Brazil's newly elected right-wing president Jair Bolsonaro is about to loosen gun control legislation in the country, making it easier for civilians with no criminal record to possess a weapon, in an attempt to tackle the country's gun violence epidemic.
Gun violence has become rampant in Brazil recently, with people resorting to bullet-proofing homes and cars, according to a report by MSN News. School-children in poor neighborhoods have reportedly become used to lying on the floor during frequent shootouts, the report says.
"No one feels safe any more […] anywhere in Brazil," a 47-year old businessman told MSN. "Everyone has a right to defend themselves."
Bolsonaro, a proponent of fighting violence with violence, has even adopted a signature trigger-finger salute during his presidential campaign.
Current Brazilian law allows people above the age of 25 without a criminal record to apply to buy a gun, leaving it to police to decide whether an applicant deserves a gun. Currently, police more often give a negative answer.
At the moment, Brazil has the lowest gun-ownership rate among Latin American countries, with an estimated eight out of 100 Brazilians possessing a gun, a stark contrast to illegal gun ownership. According to the MSN report, "illegal guns are so plentiful among criminals that drug lords give them away to their gangs."
Most guns used in Brazilian crime were initially sold legally and then stolen. It is a widespread practice to rob a police officer of their sidearm at gunpoint. Many officers have outright sold their guns for easy cash, reporting them stolen afterwards, according to the MSN report.

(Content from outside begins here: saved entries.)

DFT results

Crystal  Space group  Case  Method  Result
SnSi4  Imm2  -  CHGNet 0.3.0 (machine-learned potential)  volume 23 Å³ per atom
Te2SeSO8  Cm  -0.8% uniaxial strain parallel to [100]  mBEEF  mean electron effective mass 0.60 electron masses
C5H13Cl3N2Zn  P21  at 8 GPa  HSE06+D3  calculated smallest direct gap 7.173 eV
Au4Ga3P3  P3m1  -  HSE06  density of states within about 0.2 eV of the Fermi level 0.255 states/eV per atom
langasite Ba3Fe3Si2TaO14  -  ferromagnetic alignment  PBEsol+U  largest spin moment on one atom 3.709 μB
C4H5N3O5  P-1  +0.75% biaxial strain in the (001) plane  DSH  calculated band gap 5.6 eV
Cu3TaS3Te  R3m  -2% uniaxial strain along [1-100]  B3LYP  calculated smallest direct gap 3.483 eV
eta-AuSn4  Ccce  +2.4% uniaxial strain parallel to [100]  PBEsol  density of states within about 0.2 eV of the Fermi level 0.462 states/eV per atom; uniaxial stress, positive in tension 1.407 GPa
Calculated properties

| crystal | space group | system | functional | remark | mean electron mass [m_e] |
|---|---|---|---|---|---|
| ordered SnSe0.75Te0.25 | - | 2D sheet, +1.5% biaxial strain in its plane | LDA | - | 0.17 |
| C6H6N2O4S | Cc | - | r2SCAN+D3(BJ) | doubtful | 5.43 |
| Fr3Na2AgSbP | R3m, #160 | - | r²SCAN | - | 0.16 |
| YbH4N2 | I41/amd | - | HSE06 | - | 0.42 |
| ordered Cs0.25Rb0.25K0.5SrBi | I4mm, #107 | +1.6% biaxial strain in the (001) plane | MN15-L | - | 0.19 |
| C5H4N2O2 | P2_1/m, #11 | - | r2SCAN+rVV10 | doubtful | 2.98 |
| urea phase IV (CH4N2O) | - | at 0.5 GPa | vdW-DF3-opt2 | - | 1.12 |
| ZnSiO3 | R3c | - | HSE06 | - | 0.34 |
| SrGeF6 | Fm-3m | - | r2SCAN-L | - | 0.68 |
| ordered Cd0.75Mg0.25S0.75Te0.25 | P3m1, #156 | at 4 GPa | GGA-PBEsol | doubtful: the gap is so narrow that the bands may be inverted | 0.11 |
| SrZrSbPO8 | Cm, #8 | on the lattice of SrZrSbAsO8 | HSE06 | - | 0.83 |
| ordered AlTe0.5Se0.5 | P-6m2, #187 | - | r2SCAN+D3(BJ) | - | 0.55 |
| YScCu2O4 | P-3m1, #164 | -3.6% biaxial strain in the (0001) plane, other dimensions held | GGA-PBEsol | - | 0.83 |
| KP3O8 | C2/m, #12 | - | r²SCAN | - | 0.71 |
| LaLiCdAs2 | P3m1 | +0.75% biaxial strain in the (0001) plane | mTASK | doubtful | 0.72 |
| Ga3Al3Sb2PAs3 | Cm | -1.5% uniaxial strain along [100] | GGA-PBEsol | - | 0.23 |
| GaSeS | Pmna | - | r²SCAN | - | 0.57 |
| ordered Sn0.25Ge0.5Si0.25O2 | Cmmm, #65 | -0.8% uniaxial strain along [010] | r²SCAN | - | 0.28 |
| Rb2H4AsPO8 | C2 | - | GGA-PBEsol | - | 0.62 |
| SrTiN2O8 | C2/c, #15 | -3.6% biaxial strain in the (100) plane, other dimensions held | GGA-PBEsol | doubtful | 3.54 |
| SrCuTeF | P4/nmm, #129 | - | HSE06 | - | 0.32 |
| Ruddlesden-Popper Sr2SnO4 | I4/mmm | at 1.5 GPa | HSE06 | - | 0.35 |
| Zn4Sn2S3Se3 | Cm | - | GGA-PBEsol | - | 1.08 |
| GaAl3P3Sb | R3m | - | HISS+SOC | - | 0.25 |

Simulation summary

VNb2CN2 (P-6m2) was studied in DFT (PBEsol), where its C33 equals 833.2 GPa, its C44 equals 171.3 GPa, its directionally averaged bare plasma frequency equals 3.727 eV, its free-carrier plasma energy in the ab plane equals 4.404 eV, its ħω_p,c equals 1.692 eV and its mean ρ_0 × λ over crystal directions equals 14.65 10⁻¹⁶ Ω m². alpha-Mg3Sb2 (-1.5% biaxial strain in the (0001) plane) was studied in GW (G0W0@LDA), where its computed bandgap energy equals 0.60 eV. Experiment gives unstrained Mg3Sb2 (P-3m1) a band gap of 0.82 eV (0 K).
First-principles data

MgZnTe2, (110) film, about 11 Å thick; LDA; ionization potential (IP): 5.66 eV
K2CdCl4 in C2/m, (100) surface, 11.5-Å-thick slab; HISS; ionization potential (IP): 7.60 eV
Zr3S2Se3Te, two-dimensional structure; HSE06; ionization potential (IP): 5.60 eV
AgZn2AlSe4 in I-42m, (100) surface, 5.8-Å-thick slab; vdW-DF-cx; ionization potential (IP): 5.44 eV
Ir2NiO6 in P42/mnm, (001) surface, 4.6-Å-thick slab; HSE12s (remark: doubtful); ionization potential (IP): 6.09 eV
YTlGeBr6, (11-20)-cut slab, thickness ≈ 14 Å, indices referred to the ordered cell, Cl substituted for the outermost Br; HISS; ionization potential (IP): 7.14 eV
CdZn2S3 in P31m, (10-10) surface, 17.5 Å film; BLYP+D3; ionization potential (IP): 5.47 eV
cadmium germanium nitride (CdGeN2) in I-42d, (110) surface, 3.5-Å-thick slab; PBEsol; ionization potential (IP): 5.52 eV
MgCdZn4O6 in C2/m, (100) surface, 13.0 Å film; PBEsol; ionization potential (IP): 5.50 eV
Ca2MgO3 in P-3m1, (11-20) surface, 9.7-Å-thick slab; r²SCAN; ionization potential (IP): 4.01 eV
Ag2WSe4 in I-42m, two-dimensional structure, 2-layer-thick film; r2SCAN+rVV10; ionization potential (IP): 5.37 eV
Sn3GeS4Se4 in Pm, sheet, 2 layers; HSE06+D3; ionization potential (IP): 6.46 eV
MgCd4Se5 in I-4, (100) surface, 19.1-Å-thick slab; LDA; ionization potential (IP): 5.72 eV
tricalcium aluminate (Ca3Al2O6) in I4/mmm, (101) surface, 7.2-Å-thick slab; vdW-DF3-opt1; ionization potential (IP): 5.31 eV
Mn2Ta2O7 in C2/m, (010) surface, 8.9 Å film; HSE06 (remark: not the ground state); ionization potential (IP): 6.58 eV
hafnia (HfO2) in P42/nmc, (100) surface, 7.1-Å-thick slab; PBEsol (remark: doubtful: the cells may differ in a second way, such as a distortion that only some of them made, so their differences needn't come from the stated change); ionization potential (IP): 5.79 eV
calcium hexafluorotitanate (CaTiF6) in Fm-3m, (001) surface, 12.3-Å-thick slab; r²SCAN; ionization potential (IP): 9.69 eV
Ca2SF2, (11-20)-cut slab, thickness ≈ 10 Å, indices referred to the ordered cell, Zn substituted for the outermost Ca; HSE06; ionization potential (IP): 7.15 eV
Ca2MoO5 in C2, (100) surface, 12.9-Å-thick slab; LAK; ionization potential (IP): 5.59 eV
cesium silver bismuth chloride (Cs2AgBiCl6) in I4/m, (100) surface, 3.8-Å-thick slab; HSE06; ionization potential (IP): 5.83 eV; vs measured: Cs2AgBiCl6 (Fm-3m): ionisation energy = 6 eV (film, UPS)
NaSnBr3, Cl substituting for Br (next to 3 Na and 3 Sn) in a sheet, 1 in 12; r²SCAN; ionization potential (IP): 6.55 eV
Mg2BrI3 in Pm, two-dimensional structure, 1-layer; HSEsol; ionization potential (IP): 7.02 eV
MgTi3O6, (11-20)-cut slab, thickness ≈ 8 Å, indices referred to the ordered cell, N substituted for the outermost O; r²SCAN; ionization potential (IP): 6.20 eV
lanthanum yttrium sulfide (LaYS3) in P21/m, (001) surface, 15.6-Å-thick slab; r²SCAN; ionization potential (IP): 6.04 eV
LaCuS2 in P3m1, (11-20) surface, 12.1-Å-thick slab; PBEsol+D3(BJ); ionization potential (IP): 4.07 eV
YSiTe3 in P-31m, sheet, 3 layers; optB88-vdW; ionization potential (IP): 5.79 eV
MgCdZnTe3 in Imm2, (010) surface, 4.5-Å-thick slab; r2SCAN+rVV10; ionization potential (IP): 5.75 eV
YBO2Se in Cmc21, (100) surface, 8.4-Å-thick slab; PBEsol; ionization potential (IP): 5.05 eV
MgZn2WN4 in I-42m, (100) surface, 11.7 Å film; LDA; ionization potential (IP): 6.01 eV
KZn4P3 in R-3m, (11-20) surface, 4.0-Å-thick slab; LDA; ionization potential (IP): 4.38 eV
BaAg2GeS4 in I222, (010) surface, 10.3-Å-thick slab; PBEsol; ionization potential (IP): 5.12 eV
magnesium orthogermanate (Mg2GeO4) in Fddd, (001) surface, 5.4-Å-thick slab; HISS; ionization potential (IP): 8.28 eV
Simulation summary

compound & system & theory & result \\
\hline
the transition state of the gas-phase silylation CoCp2 + SiH4 → Co(SiH3)Cp + CpH & doublet path & ωB97X-D3(BJ) & interatomic distance R(H-C) of the incipient bond 1.52 Å; forming-bond H-C Mayer BO 0.40 \\
reactant complex of the gas-phase protolysis MoCp(CO)2(NO) + HCOOH → Mo(HCOO)(CO)2(NO) + CpH & singlet state & ωB97X-D3(BJ) & distance between the H and C atoms that become bonded in the reaction 4.52 Å; hydrogen-carbon bond order from Mayer analysis for the bond that the reaction forms 0.00 \\
product complex of the gas-phase protolysis Ru(EtCp)(dmpd) + CH3OH → Ru(CH3O)(EtCp) + Hdmpd & singlet; Hdmpd: 2,4-dimethyl-1,3-pentadiene, dmpd: 2,4-dimethylpentadienyl & ωB97X-D3(BJ) & distance between the H and C atoms that become bonded in the reaction 1.10 Å; hydrogen-carbon bond order from Mayer analysis for the bond that the reaction forms 0.95 \\
transition state of the gas-phase protolysis WH2Cp2 + HI → WH2CpI + CpH & singlet pathway & ωB97X-D3(BJ) & interatomic distance R(H-C) of the incipient bond 1.14 Å; forming-bond H-C Mayer BO 0.80 \\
beta-gallium oxide, Ni_Ga, charge 0, spin 1/2, on the Ga site with 6 O at a mean 2.00 Å, about C1 symmetry, nucleus: O with 2 Ga at 1.85 to 1.96 Å and 1 Ni at 1.91 Å, 1.91 Å from the atom with the most spin by r2SCAN on HSE06 geometries (remark: in a test radical the isotropic part was over 25% off the all-electron value) => isotropic hyperfine parameter a for ¹⁷O -17.4 MHz, axial component of the ¹⁷O hyperfine tensor, (A∥ − A_iso)/2 1.39 MHz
DFT results

Compound, Space group, Functional, Remark, Result
SnGe3Si2N8, R-3m, PBEsol, doubtful, static permittivity 16.6
MnSc2O, R3m, SevenNet-l3i5 (machine-learned potential), doubtful: it relaxed to a cell whose proportions differ from the given one's by over 8%, lowest optical phonon at the zone centre (negative if imaginary) 105.6 cm⁻¹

crystal; space group; system; theory; remark; theoretical band gap [eV]; experiment
MoNb2O8; Cmm2; -; HSE06 hybrid DFT; -; 2.6; -
Ag2Al5Cu2Ni; Cm; -; HSEsol; -; 0.0; -
Ir2Mo3Nb4; P-3m1; -; DFT-LDA; -; 0.0; -
β-iron disilicide; -; biaxially strained by +1.5% in the (100) plane; HSE06 hybrid DFT; -; 1.6; unstrained FeSi2 (β, Cmce): band gap 0.89 eV (direct, optical absorption)
AgAuCoPtSn4; Cm; -; r2SCAN meta-GGA; -; 0.0; -
HfO6V3; R-3; biaxially strained by -0.8% in the (0001) plane; HSE06 hybrid DFT; -; 2.4; -
GeZr6C6Sn; R3m; -; r2SCAN meta-GGA; -; 0.0; -
1T-hafnium diselenide; P-3m1; uniaxial strain ∥ [1-100]: +1.5%; HSE06+D3; -; 1.2; unstrained HfSe2 (CdI2 type, P-3m1): band gap 1.13 eV (indirect, optical absorption)
NbS2Se2V; P-3m1; -; HSE06 hybrid DFT; -; 0.0; -
As3P2SbSc3Ti3; Cm; lattice fixed to that of Y3Sc3P2As3Sb; HSE06 hybrid DFT; -; 0.0; -
As2Mg6Mn; P-62m; uniaxial strain ∥ [0001]: -1.5%; TM; -; 0.0; -
HgMn6Te7; I-4m2; -; DFT (PBEsol); -; 0.0; -
shandite-type In2Ni3Se2; -; -; vdW-DF-cx; -; 0.0; -
MgCd2Sn2O5; Cm; -; AM05; -; 0.8; -
La2Ni3Sb4Zn; P-4m2; uniaxial strain ∥ [110]: -0.5%; HSE06 hybrid DFT; -; 0.0; -
Ag3P11; Cm; at 3 GPa; HSE06 hybrid DFT; -; 1.4; -
Al2AsIn3N2P2; Pm; uniaxial strain ∥ [001]: +2%; HSE06 hybrid DFT; -; 0.0; -
Fe2Ge2Y; I4/mmm; +2.25% (001) biaxial strain, out-of-plane dimension fixed; r2SCAN meta-GGA; doubtful: it relaxed to a cell whose proportions differ from the given one's by over 8%; 0.0; unstrained Fe2Ge2Y (I4/mmm): band gap 0 eV (a metal, no gap)
BiSeI; P21/m; -; DFT-LDA; -; 1.1; BiSeI (Pnma): optical gap 1.28 eV (optical absorption)
AuCuV10; C2/m; strained +1.5% in shear between [010] and [100]; HSE06 hybrid DFT; -; 0.0; -
wolframite-type gallium tantalate; P2/c; -; HSE06 hybrid DFT; -; 5.1; band gap 4.61 eV (powder, diffuse reflectance)
IrNi4; Immm; -; vdW-DF-C09; -; 0.0; -
BiGeScTe4; -; two-dimensional crystal; GW (G0W0 from PBEsol); -; 1.4; -
CH3N3O2Se; P-1; at 6 GPa; TASK; -; 4.3; -
Hf5Pd; Cmmm; +1% uniaxial strain along [100], other dimensions held; vdW-DF2; -; 0.0; -
Ge2Se8SiSn; P-4; biaxially strained by +0.5% in the (100) plane; HSE12; -; 3.0; -
Ag3NbSe2Te2; Fmm2; lattice fixed to that of K3NbSe2Te2; PBEsol+D3(BJ); -; 0.9; -
AlAu3Ga4Sr2; P-4m2; -; WC; -; 0.0; -
Al8As7Sb; R3; -; r2SCAN meta-GGA; -; 0.5; -
Cu2SnTe3; Imm2; at 2 GPa; WC; -; 0.0; -
Ge11Sn; C222; -; DFT (PBEsol); -; 0.0; -
ruthenium(VIII) oxide; C2/c; at 2 GPa; DSH; -; 5.1; -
r²SCAN run on amorphous InGaZnO4 (cooled at 3 K/ps), Ga atom (bonded to 5 O; to 4 O without the defect; 2.63 Å from the defect) at interstitial H (charge -1; as a hydroxyl; nearest metals Ga at 2.6 Å, Ga at 2.6 Å, Zn at 3.1 Å, Zn at 3.1 Å and Zn at 3.2 Å) (remark: not checked against measurements; a learned potential made the glass; metals trap two of the electrons, and in HSE06 such forms are almost never as stable as charge +1; includes a lasting rearrangement of the glass; without the cell's charged background, about 0.2 eV higher per unit of positive charge; with the core hole its sign may differ) finished: initial-state ΔBE(Ga 1s) vs. the Ga mean in the defect-free film = -0.12 eV, initial-state chemical shift of the Ga 1s XPS binding energy from the same atom's defect-free value = 0.03 eV
r²SCAN run on amorphous In-Ga-Zn oxide (In:Ga:Zn = 10:1:1), Ga atom (bonded to 4 O; to 5 O without the defect; 3.80 Å from the defect) at interstitial H (charge +1; as a hydroxyl; nearest metals Zn at 2.4 Å, In at 2.6 Å, Ga at 2.6 Å, In at 2.7 Å and In at 2.8 Å) (remark: not checked against measurements; a learned potential made the glass; without the cell's charged background, about 0.2 eV higher per unit of positive charge; with the core hole its sign may differ) finished: initial-state ΔBE(Ga 1s) vs. the Ga mean in the defect-free film = 0.18 eV, initial-state chemical shift of the Ga 1s XPS binding energy from the same atom's defect-free value = 0.30 eV
r²SCAN run on amorphous Ga2O3, Ga atom (bonded to 5 O; 3.75 Å from the defect) at an O vacancy holding one H (charge +1; as H on metal; the missing O was bonded to 3 Ga; nearest metals Ga at 1.8 Å, Ga at 2.0 Å, Ga at 2.3 Å, Ga at 3.1 Å and Ga at 3.2 Å) (remark: not checked against measurements; a learned potential made the glass; without the cell's charged background, about 0.2 eV higher per unit of positive charge; with the core hole its sign may differ) finished: initial-state ΔBE(Ga 1s) vs. the Ga mean in the defect-free film = -0.35 eV, initial-state chemical shift of the Ga 1s XPS binding energy from the same atom's defect-free value = -0.21 eV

Computed values

When NbTaO2N2 (C2/m) (T = 300 K) is calculated with DFT-r2SCAN, the cubic anharmonicity of the forces at classical thermal amplitudes as a percentage of the harmonic term is 13, the percentage contribution of four-phonon processes to the scattering of heat-carrying phonons is 7 and the percentage contribution of tunneling to thermal conductivity is 5.

We ran r²SCAN+U on NiCrO(PO4) (C2/c) (at 300 K) and found that its cubic anharmonicity of the forces at classical thermal amplitudes as a percentage of the harmonic term is 13, its percentage contribution of four-phonon processes to the scattering of heat-carrying phonons is 9 and its percentage contribution of tunneling to thermal conductivity is 3.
Ga3InTeSe3 [#156], iodine on the tellurium site (I_Te), 1/4 substitution
functional: DFT (LDA)
calculated gap between filled and empty levels: 0.000 eV

ordered In0.375Ga0.625Sb [#25]
functional: DFT-r2SCAN
calculated gap between filled and empty levels: 0.027 eV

Calculated properties

Calculations on the (100) surface plane of Ag3PSe4 [Pmn21] (7.8 Å thick film) with PBEsol yield an E_vac − E_VBM of 5.42 eV.
Calculations on the (100) surface plane of Ni2CaO5 [Pmmn] (5.4 Å thick film) with HSE06 (remark: doubtful: it includes the strain energy of another functional's geometry) yield a surface energy of 0.85 J/m2.
Calculations on NiCo6Ti5 [Immm] with PET-OMat-S (machine-learned potential) (remark: without LO-TO splitting) yield a top zone-centre optical mode of 313 cm⁻¹.
With HISS, we obtain for a (100) film of CaIrP (about 8 Å thick (on the ordered crystal's own axes)) a near-Fermi-level density of states (DOS, window half-width ≈ 0.2 eV) of 0.368 states/eV per atom.
With r2SCAN, we obtain for the (11-20) surface of CaBe2P2 [P-3m1] (9.3 Å film) an electron affinity of 2.71 eV.
With PET-OMat-S (machine-learned potential), we obtain for Al2Ga2PAs3 [Pmm2] an enthalpy of formation of -0.43 eV atom⁻¹.
Calculations on Ca2Rb3CsH8 [Amm2] with revM06 yield a computed VBM–CBM gap of 5.75 eV.
With PBEsol, we obtain for Te substituting for Se (2-fold site) in a sheet of WSnS2Se2 (25% Te) a near-Fermi-level density of states (DOS, window half-width ≈ 0.4 eV) of 0.389 states/eV per atom.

Calculated properties

In2Ga3AlP6 (space group P1, triclinic), neutral vacancy on the In sublattice (V_In) (site 2 of 2), 24-atom cell, from the pure elements; PBE+D3 (remark: doubtful: it includes the strain energy of another functional's geometry); defect formation energy 4.02 eV
TaMo3S8 (space group P-6m2, hexagonal), P substituting for S (P_S) (site 1 of 4), 1 in 24; r2SCAN+D3(BJ); substitution energy E_sub 2.33 eV
marcasite iron ditelluride (space group Pnnm, orthorhombic), (001) slab, 5.8 Å film; r²SCAN (remark: doubtful); density of states N(E) averaged over approximately EF ± 0.2 eV 0.776 states/eV per atom
Ni2In3 (space group P-3m1, trigonal), (10-10) slab, 3.8 Å film; LDA; surface energy per unit area 1.69 J/m2
Bi4SSe5 (space group C2/m, monoclinic), free-standing 2D crystal, 1 layer; PBE+D3(BJ); IP 5.92 eV
In4Ga4As6SbP (space group Pm, monoclinic); r2SCAN+rVV10 (remark: doubtful: it includes the strain energy of another functional's geometry); E_mix (ref. In2Ga2As3Sb and In2Ga2As3P, both R3m) 3.606 meV atom⁻¹
LaNi2P2 (space group I4/mmm, tetragonal), (100) slab, 5.9 Å film; SevenNet-l3i5 (machine-learned potential); surface energy per unit area 1.01 J/m2
In2AlGaS6 (space group R3, rhombohedral); PBEsol; average electron effective mass 0.11 m_0
NbCrP (space group Pnma), Zr substituting for Nb, 12.5% Zr; PBE (remark: doubtful: the cells may differ in a second way, such as a distortion that only some of them made, so their differences needn't come from the stated change); density of states N(E) averaged over approximately EF ± 0.4 eV 0.829 states/eV per atom; spin polarization near EF 19.09 %; net magnetic moment of the simulation cell (spin only) 9.395 Bohr magnetons; maximum atom-resolved spin moment 1.306 Bohr magnetons
α-PbF2 (space group Pnma), (001) surface, 15.3 Å film; PBEsol; CBM depth below vacuum 2.05 eV
chromium diiodide (space group Cmc21, orthorhombic), free-standing 2D crystal, 1 layer; PBE+D3(BJ); enthalpy of formation -0.53 eV atom⁻¹
LaLuZr2O7 (space group Imma); SevenNet-l3i5 (machine-learned potential); enthalpy of formation -3.43 eV atom⁻¹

Simulation summary

PBEsol run on ZrNbCN (P3m1, #156) finished: C13 = 147.9 GPa, C33 = 572.5 GPa, C44 = 125.1 GPa, intraband plasma frequency ω_p (isotropic average) = 3.644 eV, free-carrier plasma energy in the ab plane = 3.047 eV, c-axis Drude plasma frequency = 4.612 eV
LAK run on Ti2RuAl5 (P4/mmm) finished: average DOS within approximately ±0.2 eV of the Fermi level = 0.770 states/eV per atom
PBEsol run on NbRuN (P4/nmm, #129) finished: incompressibility = 308 GPa
PBEsol run on cubic ReO3 (Pm-3m, #221), uniaxially strained by -2.25% along [110], zero transverse strain (remark: doubtful) finished: average DOS within approximately ±0.2 eV of the Fermi level = 0.211 states/eV per atom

First-principles data

When cubic Laves phase HfNi2 is calculated with DFT-PBEsol, the theoretical density is 12.37 g/cm3, the average nearest-neighbour interatomic distance is 2.552 Å, the lattice constant a is 6.825 Å and the avg. NN distance at the Hf site (16 neighbors) is 2.861 Å. When it is measured, a = 6.906 Å (diffraction).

Calculated properties

Calculations on the (0001) surface of Pt3In in P63/mmc (4.6 Å film) with r2SCAN+rVV10 yield a surface energy of 1.71 J m⁻².
Calculations on the trigonal CuAg$_5$(10$\bar{1}$0) surface in P$\bar{3}$m1, No. 164 (12.3 Å slab) with SevenNet-0 (machine-learned potential) yield a surface energy of 0.74 J m⁻².
Calculations on the rhombohedral GaMg$_2$(10$\bar{1}$0) surface in R32, No. 155 (6.2 Å slab) with HSE12 (remark: doubtful: it includes the strain energy of another functional's geometry) yield a surface energy of 0.72 J m⁻².
With SevenNet-l3i5+D3(BJ) (machine-learned potential), we obtain for the tetragonal plumbic oxide(110) surface in I4/m, No. 87 (15.9 Å slab) a surface energy of 0.52 J m⁻².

Within SevenNet-l3i5 (machine-learned potential), Si substituting for Cr in Cr2AlC MAX phase (P63/mmc) (1 in 16) is found to have a substitution energy of 1.37 eV. Al at the As position in Sn₂AsTe (#160) (on 1 of 7 sublattice sites) was studied in r2SCAN, where its unit-cell edge length a equals 4.149 angstrom, its c-axis lattice parameter equals 22.92 angstrom, its mean dopant-site bond length (CN = 6) equals 2.916 angstrom and its relative variation of the volume per atom equals -2.016 %. Within PBEsol, BiSb₃W₂O₁₂ (#8) is found to have a mass density of 7.655 g/cc, an avg. NN distance rNN of 1.966 angstrom, a unit-cell edge length a of 16.27 angstrom, a b-axis length of 3.728 angstrom, a c-axis lattice parameter of 8.322 angstrom and a ∠(a, c) of the conventional cell of 103.0 °. Within r2SCAN, Sn at the As position in AlGa₇P₆As₂ (#35) (on 1 of 4 sublattice sites) is found to have a unit-cell edge length a of 7.785 angstrom, a b-axis length of 7.793 angstrom, a c-axis lattice parameter of 11.19 angstrom, a mean dopant-site bond length (CN = 4) of 2.569 angstrom and a relative variation of the volume per atom of 1.562 %. V₂DyK₃O₈ (#164) was studied in HSE06 (remark: not the ground state; doubtful), where its calculated maximum gap around the Fermi energy equals 4.552 eV. A thin (11-20)-oriented layer of Cu₂SrBaSi₂ (approximately 8 Å thick, with La on the outermost Ba sites) was studied in HSEsol+SOC (remark: doubtful: this k-mesh is coarse for a metal), where its vacuum work function equals 3.62 eV. Within HSE06, a neutral Pt vacancy (next to 12 Pt) in MoPt3 (P4/mmm) (36-atom cell, Mo-rich) (remark: doubtful: it includes the strain energy of another functional's geometry) is found to have a formation enthalpy of 1.44 eV. Within PBEsol, the (10-10) face of cesium graphite (CsC₈) (#191) (17.2 Å thick film) is found to have an electronic density of states near the Fermi level (within about 0.2 eV) of 0.465 states/eV per atom. Within PBEsol, Br at the O position (6-fold site) in Cu₂SrO₃ (#65) (on 1 of 18 sublattice sites) is found to have an electronic density of states near the Fermi level (within about 0.4 eV) of 0.321 states/eV per atom. D024 Pt₃Ti (#194) was studied in optB86b-vdW, where its calculated bandgap equals 0.00 eV. Within r2SCAN+rVV10, the Pd₂GeSi(100) surface (#4) (4.9 Å thick film) is found to have a vacuum work function of 4.58 eV. The (11-20) surface of HfAuIn (P-6m2) (4.7 Å film) was studied in PBEsol, where its vacuum work function equals 4.51 eV. Within PBEsol, the (11-20) surface of Mg2Zn3STe4 (R3m) (6.4 Å film) is found to have a surface energy per unit area of 0.38 J/m2. Within r2SCAN+rVV10, the ZnHgTe₂(100) surface (#31) (8.9 Å thick film) is found to have a surface energy per unit area of 0.32 J/m2. A neutral vacant Mo site in MoRb₂Br₅I (#107) (supercell of 36 atoms) was studied in HSE06, where its electronic density of states near the Fermi level (within about 0.4 eV) equals 0.033 states/eV per atom, its spin polarization around the Fermi energy equals 42.13 %, its total magnetization of the cell equals 6 μB and its maximum local spin moment equals 1.641 μB. Within r2SCAN, a neutral vacant Rh site in In₂ZnNiRh₄ (#123) (supercell of 32 atoms) is found to have a mean outward displacement of first-shell atoms from the defect site of -0.078 angstrom and a largest displacement of a host atom of 0.166 angstrom.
Computed values

| compound | symmetry | theory | calculated smallest direct gap [eV] |
|---|---|---|---|
| AsCuO4Pb | No. 2 | DD-r2SCANH | 4.218 |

Brazil has become the world's fourth-largest small arms manufacturer, with one company — Forjas Taurus — enjoying an almost complete monopoly on selling guns to security forces in the nation. Most stolen weapons on Brazil's black market are domestically-made Taurus guns.
"It would be like a tropical version of a Bruce Willis movie or an old-fashioned Western, where everyone is armed and bad-tempered, going around shooting each other over the smallest thing," said Rafael Alcadipani, a security expert at Brazil's Getulio Vargas Foundation, a higher education institution focused on public administration
Others cite statistics that many murders in Brazil are performed by first offenders, stemming from everyday altercations that spiral out of control.
Proponents, however, say that only if most law-abiding Brazilians carry a gun will criminals think twice before attempting their crimes.
With no clear-cut plan, Brazil could soon become a revealing social experiment, MSN pointed out.